Documentary WATERMARK Wins Toronto Film Critics Association’s 2013 Rogers Best Canadian Film Award | VIDEO

WATERMARK, directed by Jennifer Baichwal and Edward Burtynsky

WATERMARK, directed by Jennifer Baichwal and Edward Burtynsky, described as a mesmerizing portrait of the planet’s lifeblood,  won the Toronto Film Critics Association’s 2013 Rogers Best Canadian Film Award.  Also nominated for the award were Gabrielle, directed by Louise Archambault, and The Dirties, directed by Matt Johnson.  The $100,000 value of the Rogers Best Canadian Film Award makes it by far the richest annual arts prize in Canada.  As runners-up, Archambault and Johnson each received $5,000

Watermark is a feature documentary from multiple-award winning filmmakers Jennifer Baichwal and Nick de Pencier, and renowned photographer Edward Burtynsky, marking their second collaboration after Manufactured Landscapes in 2006. The film brings together diverse stories from around the globe about our relationship with water: how we are drawn to it, what we learn from it, how we use it and the consequences of that use. We see massive floating abalone farms off China’s Fujian coast and the construction site of the biggest arch dam in the world – the Xiluodu, six times the size of the Hoover. We visit the barren desert delta where the mighty Colorado River no longer reaches the ocean, and the water-intensive leather tanneries of Dhaka.We witness how humans are drawn to water, from the U.S. Open of Surfing in Huntington Beach to the Kumbh Mela in Allahabad, where thirty million people gather for a sacred bath in the Ganges at the same time.
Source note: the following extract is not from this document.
Estimated by a model fitted to DFT

Q: What does ML-predicted r²SCAN+rVV10 give for Mg (101̄1) (P6₃/mmc) grown on ZrSiS (001) (P4/nmm)?
A: The work of interfacial separation is 0.97 J/m^2.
These calculated values have been blurred a little, so none is exact

1. baddeleyite-type hafnia, Hf-site Al next to O-site F (Al(Hf)–F(O)): approximate hybrid DFT (HSE06) (remark: the host may rearrange around Al_Hf–F_O(+2)) transition level above valence band (+2/+1) 0.23 eV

We speak with scientists who drill ice cores two kilometers deep into the Greenland Ice Sheet, and explore the sublime pristine watershed of Northern British Columbia. Shot in stunning 5K ultra high-definition video and full of soaring aerial perspectives, this film shows water as a terraforming element, as well as the magnitude of our need and use. In Watermark, the viewer is immersed in a magnificent force of nature that we all too often take for granted- until it’s gone.